#### Activity:
Using the Trendwatch article on natural resource stocks, answer these questions briefly.
1. Which countries are named as sources of booming demand?
2. What was the last gold recommendation, and how much has it put on in 4 months?
3. Which two platinum investments are performing well?

#### Provided text:
Trendwatch article-02/02/06
European Diamond's Lesotho mine now operating

You'll find that this issue's recommendations have a prominent natural resource bias. If you don't have much interest in this sector, we can't really apologise.
The hottest sectors on Stockmarkets around the world at this time are the natural resource sectors. Commodity prices are booming for two main reasons: supply and demand. Demand is booming, thanks to the demands from China, India and many other countrie's. Supply in the mining sector has been constrained by massive underinvestment in new mines over many years, when commodity prices were low. Only now that we have booming prices is this being rectified- but opening a new mine can take years, so supply is likely to remain constrained for years.
Given those facts, why on earth would you not want your portfolio to be overweight in these sectors?
In view of the rising gold price, we'd like to have increased our exposure to gold. Our last gold recommendation was Oxus Gold, which has put on nearly 50% in 4 months. If you wanted to add to your gold holdings, we wouldn't put you off buying Archipelago Resources.
Our platinum investments, Ridge mining and Jubilee are also performing well.

#### Dataset content:
Relaxed point defects in FeGa3Ni8 (P4/mmm)

Each is one defect in a periodic cell, named by the atoms that it adds and removes. Nearby atoms may have rearranged, and its site needn't be the most stable one. Unless it was free, the lattice is the bulk crystal's, which may come from another functional.

One interstitial H atom (Fe8Ga24HNi64, net moment 40.6 μB), relaxed in r2SCAN with the lattice free:
97
Lattice="7.0844 0 0 7.0844 7.0844 0 -17.7109 -17.7109 21.5129" pbc="T T T"
Ni 1.77 1.767 1.84
Ni 5.312 1.767 1.839
Ni 5.312 5.309 1.84
Ni 8.855 5.309 1.839
Ga -0.001 -0.004 1.962
Ga 3.541 -0.004 1.962
Ga 3.541 3.538 1.962
Ga 7.084 3.538 1.962
Ni -0.001 -1.775 3.674
Ni 3.541 -1.775 3.674
Ni 1.77 -0.004 3.674
Ni 5.312 -0.004 3.674
Ni 3.542 1.767 3.674
Ni 7.083 1.767 3.674
Ni 5.312 3.538 3.674
Ni 8.855 3.539 3.674
Ga -3.544 -3.547 5.443
Ga 0 -3.547 5.443
Ni -1.772 -1.775 5.431
Ni 1.77 -1.775 5.434
Ga 0 -0.003 5.443
Ga 3.541 -0.003 5.443
Ni 1.77 1.767 5.434
Ni 5.312 1.767 5.434
Ni -3.54 -5.317 7.204
Ni -0.004 -5.317 7.204
Ni -1.772 -3.545 7.2
Ni 1.77 -3.543 7.204
Ni -0.002 -1.775 7.2
Ni 3.543 -1.775 7.2
Ni 1.77 -0.007 7.204
Ni 5.312 -0.005 7.2
Ni -5.314 -5.317 8.947
Ga -7.092 -7.095 8.972
Ga -3.536 -7.095 8.972
Ni -1.772 -5.317 8.972
Ga -3.536 -3.539 8.972
Ga -0.008 -3.539 8.972
Ni -1.772 -1.775 8.971
Ni 1.77 -1.775 8.972
Ni -5.314 -7.118 10.752
Ni -1.772 -7.095 10.752
H -5.314 -5.317 10.752
Ni -3.513 -5.317 10.752
Ni -0.031 -5.317 10.752
Ni -1.772 -3.54 10.752
Ni 1.77 -3.516 10.752
Ni -0.007 -1.775 10.752
Ni 3.548 -1.775 10.752
Ni -8.856 -8.859 12.534
Ni -5.314 -8.859 12.533
Ga -7.092 -7.095 12.532
Ga -3.536 -7.095 12.532
Ni -1.772 -5.317 12.533
Ga -3.536 -3.539 12.532
Ga -0.008 -3.539 12.532
Ni -5.314 -5.317 12.558
Ni -8.856 -10.629 14.305
Ni -5.314 -10.627 14.301
Ni -7.087 -8.859 14.305
Ni -3.541 -8.859 14.305
Ni -5.314 -7.091 14.301
Ni -1.772 -7.09 14.305
Ni -3.54 -5.317 14.301
Ni -0.004 -5.317 14.301
Ni -12.398 -12.402 16.07
Ni -8.856 -12.402 16.07
Ga -10.628 -10.631 16.062
Ga -7.084 -10.631 16.062
Ni -8.856 -8.859 16.074
Ni -5.314 -8.859 16.07
Ga -7.084 -7.087 16.062
Ga -3.544 -7.087 16.062
Ni -12.398 -14.173 17.83
Ni -8.856 -14.172 17.831
Ni -10.627 -12.402 17.83
Ni -7.086 -12.402 17.83
Ni -8.856 -10.631 17.831
Ni -5.314 -10.63 17.83
Ni -7.085 -8.859 17.831
Ni -3.543 -8.859 17.831
Ga -14.169 -14.173 19.543
Ga -10.628 -14.173 19.543
Ga -10.628 -10.631 19.543
Ga -7.085 -10.631 19.543
Ni -15.941 -15.944 19.665
Ni -12.398 -15.944 19.666
Ni -12.398 -12.402 19.665
Ni -8.856 -12.402 19.666
Fe -14.17 -15.944 21.509
Fe -10.627 -15.944 21.509
Fe -12.398 -14.173 21.509
Fe -8.856 -14.173 21.509
Fe -10.627 -12.402 21.509
Fe -7.085 -12.402 21.509
Fe -8.856 -10.63 21.509
Fe -5.314 -10.63 21.509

#### Result below:
1. China and India.
2. Oxus Gold, which has put on nearly 50%.
3. Ridge mining and Jubilee.